What is required ->
Only some lines are wanted. Transcribe, exactly, the lines below from the line with "Task: estimate the r2SCAN+rVV10//rev-vdW-DF2" up to and including the line with "A: The formation energy (against CH4(g) and H2(g)) is 3.66".

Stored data

%%

First-principles data

Q: What does rev-vdW-DF2 give for cyclo-[C(CH(CH$_3$)$_2$)CHCC(CH$_3$)(O)CHCH] on Ru(10$\bar{1}$5) (remark: this method missed its lab check)?
A: The formation energy (against CH4(g), H2O(g) and H2(g)) is 6.80 eV.

Q: What does HSE06 give for interstitial H atom in the vicinity of the a-SiO$_2$/a-InGaZnO$_4$ interface (amorphous InGaZnO$_4$ layer, 3.5 Å away from interface 1, bonded to 1 oxygen when the charge is +1 and to 1 gallium when it is -1, Fermi level at the top of the valence band of amorphous InGaZnO$_4$, with respect to H$_2$ molecules) (remark: one site in one model; its depth differs with its charge; not checked against measurements)?
A: The formation energy (charge -1) is 4.01 eV.

Task: estimate the r2SCAN result for an isolated Al adatom on an (111)-oriented fcc Al surface (unreconstructed surface) (remark: not checked against measurements).
Answer: formation energy (against the bulk) 0.97 eV

Q: What does r2SCAN+rVV10//rev-vdW-DF2 give for MoH2(EtCp) adsorbed on Mo(110) (remark: the same calculation in rev-vdW-DF2 missed its lab check)?
A: The formation energy (against Mo(s), CH4(g) and H2(g)) is 4.83 eV.

Task: estimate the optB88-vdW//rev-vdW-DF2 result for CH$_3$N(C)CH$_2$ adsorbed at the Ni-terminated (100) face of δ-Ni$_2$Si, with axes b < a < c (remark: the same calculation in rev-vdW-DF2 missed its lab check).
Answer: formation energy (against CH4(g), NH3(g) and H2(g)) 3.88 eV

Q: What does HSE06 (relaxed in HSE06) give for F on O's site in amorphous Ga2O3 (at an O site originally bonded to Ga at 1.86 Å, Ga at 1.94 Å, Ga at 2.05 Å, Ga at 2.08 Å, Fermi level at the conduction band minimum, against ½F2 and ½O2) (remark: a learned potential made the glass; not checked against measurements; one site in one model; the ion has left its site, so it's more like an interstitial near a neutral vacancy)?
A: The formation energy (charge -1) is 0.39 eV.

Task: estimate the DD-PBE0 result for one extra H2O molecule (intact or dissociated into two OH groups) in low-density a-InGaZnO$_4$ (5.53 g/cm³) (at a site beside a void where it rests at charge 0 as two hydroxyls, with O bonded to In at 2.11 Å, In at 2.16 Å, and O bonded to Ga at 1.89 Å, Zn at 2.02 Å, Fermi level at the conduction band minimum, against water vapour) (remark: a learned potential made the glass; not checked against measurements, and a related check on crystals missed; without dispersion; one site in one model).
Answer: formation energy (charge 0) -1.39 eV

Task: estimate the rev-vdW-DF2 result for CCH$_2$CH$_2$C on O/Ir(211) at an O precoverage of 3.7 atoms/nm² (slab area 1.09 × 10⁻¹⁴ cm² per cell) (remark: this method missed its lab check on clean surfaces).
Answer: formation energy (against CH4(g) and H2(g)) 3.16 eV and change in adsorption energy from the clean surface (positive if weaker) 0.64 eV

Task: estimate the r2SCAN+rVV10//rev-vdW-DF2 result for B2 adsorbed on the Rh (111) facet (remark: the same calculation in rev-vdW-DF2 missed its lab check; the slab's lower magnetic state isn't used).
Answer: formation energy (against BH3(g) and H2(g)) -2.75 eV

Q: What does r2SCAN+rVV10//rev-vdW-DF2 give for adsorbed CH$_3$CCHCCH$_3$ on Co/Si-terminated CoSi$_2$(110) (remark: the same calculation in rev-vdW-DF2 missed its lab check)?
A: The formation energy (against CH4(g) and H2(g)) is 3.66 eV.

Task: estimate the HSE06 result for interstitial hydrogen in amorphous indium gallium zinc oxide (In:Ga:Zn = 3:1:1) (mean across 4 OH sites, each with 2 In and 1 Zn next to its O, Fermi level at the bottom of the conduction band, with respect to ½H$_2$) (remark: a learned potential made the glass; not checked against measurements).
Answer: formation energy (charge +1) -1.02 eV

Q: What does r2SCAN+rVV10//rev-vdW-DF2 give for CH$_2$CCH on the Si-terminated IrSi(011) surface (axes b < a < c) (remark: the same calculation in rev-vdW-DF2 missed its lab check)?
A: The formation energy (against CH4(g) and H2(g)) is 3.52 eV.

First-principles data

r²SCAN predicts that RhFeSr2O6 [I4/mmm] has a cell volume per atom of 11.8 Å³/atom.

GGA-PBE predicts that NbRbN2 [R-3m] has a ΔHf of -0.56 eV per atom.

%%

Response to the exercise ->
Task: estimate the r2SCAN+rVV10//rev-vdW-DF2 result for B2 adsorbed on the Rh (111) facet (remark: the same calculation in rev-vdW-DF2 missed its lab check; the slab's lower magnetic state isn't used).
Answer: formation energy (against BH3(g) and H2(g)) -2.75 eV

Q: What does r2SCAN+rVV10//rev-vdW-DF2 give for adsorbed CH$_3$CCHCCH$_3$ on Co/Si-terminated CoSi$_2$(110) (remark: the same calculation in rev-vdW-DF2 missed its lab check)?
A: The formation energy (against CH4(g) and H2(g)) is 3.66 eV.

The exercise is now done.